Stokes, Branson and Short joined Johnson on the OVC all-tournament team.

"We played well together. It was a special group. We had great leadership and great coaching," Branson said. "Nobody cared who got the points. We just played as a team."

Johnson shot a sizzling 60.4 percent from the field while also leading Southeast with 41 blocks and 45 steals.

Stokes and Branson also averaged double figures at 12.9 and 11.8 points, respectively. They were Southeast's top 3-point shooters, Stokes 42.7 percent (47 of 110) and Branson 39.9 percent (55 of 138).

"Defensively we were very good," said Branson of a squad that led the OVC in scoring defense and field-goal percentage defense while ranking seventh nationally in the latter category at 38 percent.
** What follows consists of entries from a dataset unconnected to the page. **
Relaxed structures: Ti2GeSi3

A uniaxial stress strained Ti2GeSi3 along [001]. Positive strain is tensile. Indices refer to the conventional cell of the ordered crystal (C222). The atoms and the rest of the lattice relaxed, so that the only stress is the imposed one.

Ti2GeSi3 (C222), relaxed in r2SCAN (VASP):
{"group": "C222", "cell": {"a": 4.842, "b": 8.337, "c": 8.59}, "sites": [["Ge", "4g", 0, 0.1628, 0], ["Si", "4h", 0, 0.336, 0.5], ["Si", "8l", 0.243, 0.4134, 0.2543], ["Ti", "2b", 0, 0.5, 0], ["Ti", "2d", 0, 0, 0.5], ["Ti", "4k", 0.25, 0.25, 0.7469]]}

Ti2GeSi3 (C222), -0.75% uniaxial strain along [001], relaxed in r2SCAN (VASP):
{"group": "C222", "cell": {"a": 4.853, "b": 8.343, "c": 8.526}, "sites": [["Ge", "4g", 0, 0.1631, 0], ["Si", "4h", 0, 0.3355, 0.5], ["Si", "8l", 0.2429, 0.4139, 0.2543], ["Ti", "2b", 0, 0.5, 0], ["Ti", "2d", 0, 0, 0.5], ["Ti", "4k", 0.25, 0.25, 0.7469]]}

Ti2GeSi3 (C222), -0.75% uniaxial strain along [001], relaxed in PBE (VASP):
{"group": "C222", "cell": {"a": 4.879, "b": 8.375, "c": 8.569}, "sites": [["Ge", "4g", 0, 0.1638, 0], ["Si", "4h", 0, 0.3346, 0.5], ["Si", "8l", 0.2429, 0.4148, 0.2544], ["Ti", "2b", 0, 0.5, 0], ["Ti", "2d", 0, 0, 0.5], ["Ti", "4k", 0.25, 0.25, 0.7465]]}

Ti2GeSi3 (C222), +0.75% uniaxial strain along [001], relaxed in r2SCAN (VASP):
{"group": "C222", "cell": {"a": 4.833, "b": 8.333, "c": 8.654}, "sites": [["Ge", "4g", 0, 0.1626, 0], ["Si", "4h", 0, 0.3366, 0.5], ["Si", "8l", 0.2431, 0.4129, 0.2544], ["Ti", "2b", 0, 0.5, 0], ["Ti", "2d", 0, 0, 0.5], ["Ti", "4k", 0.25, 0.25, 0.7468]]}

Ti2GeSi3 (C222), +0.75% uniaxial strain along [001], relaxed in PBE (VASP):
{"group": "C222", "cell": {"a": 4.859, "b": 8.366, "c": 8.699}, "sites": [["Ge", "4g", 0, 0.1633, 0], ["Si", "4h", 0, 0.3356, 0.5], ["Si", "8l", 0.2432, 0.4139, 0.2545], ["Ti", "2b", 0, 0.5, 0], ["Ti", "2d", 0, 0, 0.5], ["Ti", "4k", 0.25, 0.25, 0.7463]]}

Ti2GeSi3 (C222), +1.5% uniaxial strain along [001], relaxed in r2SCAN (VASP):
{"group": "C222", "cell": {"a": 4.824, "b": 8.329, "c": 8.719}, "sites": [["Ge", "4g", 0, 0.1624, 0], ["Si", "4h", 0, 0.337, 0.5], ["Si", "8l", 0.2432, 0.4125, 0.2545], ["Ti", "2b", 0, 0.5, 0], ["Ti", "2d", 0, 0, 0.5], ["Ti", "4k", 0.25, 0.25, 0.7467]]}

Ti2GeSi3 (C222), +1.5% uniaxial strain along [001], relaxed in PBE (VASP):
{"group": "C222", "cell": {"a": 4.85, "b": 8.362, "c": 8.764}, "sites": [["Ge", "4g", 0, 0.1631, 0], ["Si", "4h", 0, 0.336, 0.5], ["Si", "8l", 0.2433, 0.4135, 0.2546], ["Ti", "2b", 0, 0.5, 0], ["Ti", "2d", 0, 0, 0.5], ["Ti", "4k", 0.25, 0.25, 0.7462]]}

Ti2GeSi3 (C222), +1.5% uniaxial strain along [001], other dimensions held, relaxed in r2SCAN (VASP):
{"group": "C222", "cell": {"a": 4.842, "b": 8.336, "c": 8.719}, "sites": [["Ge", "4g", 0, 0.1624, 0], ["Si", "4h", 0, 0.3369, 0.5], ["Si", "8l", 0.2431, 0.4126, 0.2545], ["Ti", "2b", 0, 0.5, 0], ["Ti", "2d", 0, 0, 0.5], ["Ti", "4k", 0.25, 0.25, 0.7467]]}

Ti2GeSi3 (C222), +1.5% uniaxial strain along [001], other dimensions held, relaxed in PBE (VASP):
{"group": "C222", "cell": {"a": 4.869, "b": 8.37, "c": 8.764}, "sites": [["Ge", "4g", 0, 0.1631, 0], ["Si", "4h", 0, 0.3359, 0.5], ["Si", "8l", 0.2431, 0.4136, 0.2546], ["Ti", "2b", 0, 0.5, 0], ["Ti", "2d", 0, 0, 0.5], ["Ti", "4k", 0.25, 0.25, 0.7462]]}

The 1999-2000 Indians entered the season hungry after narrowly missing an NCAA tournament berth the previous year, losing to rival Murray State on a shot at the buzzer in the OVC tournament final to end a 20-9 campaign.

Johnson, Branson and Bunche returned from that squad, which added several key pieces led by junior college transfers Stokes and Short.

"I believe me, Mike and Brian watched that shot by Murray State that beat us 200 times over the summer," said Johnson, a Wisconsin native who is now a Madison police offer in his home state.

A highlight of Southeast's 14-4 OVC season was a win at Murray State. It not only marked Southeast's first victory in Murray, Ky., since 1945 but also broke the Racers' 47-game home winning streak.

Murray State came back to win the regular-season matchup in Cape Girardeau -- televised nationally by ESPN2 and witnessed by a Show Me Center-record crowd of 7,241 -- but Southeast got the last laugh, beating the Racers 67-56 in the OVC tournament final in Nashville, Tenn., to earn the NCAA berth.

"To be so close the year before and to get over the hump and finally beat them ... it was an amazing feeling," Johnson said.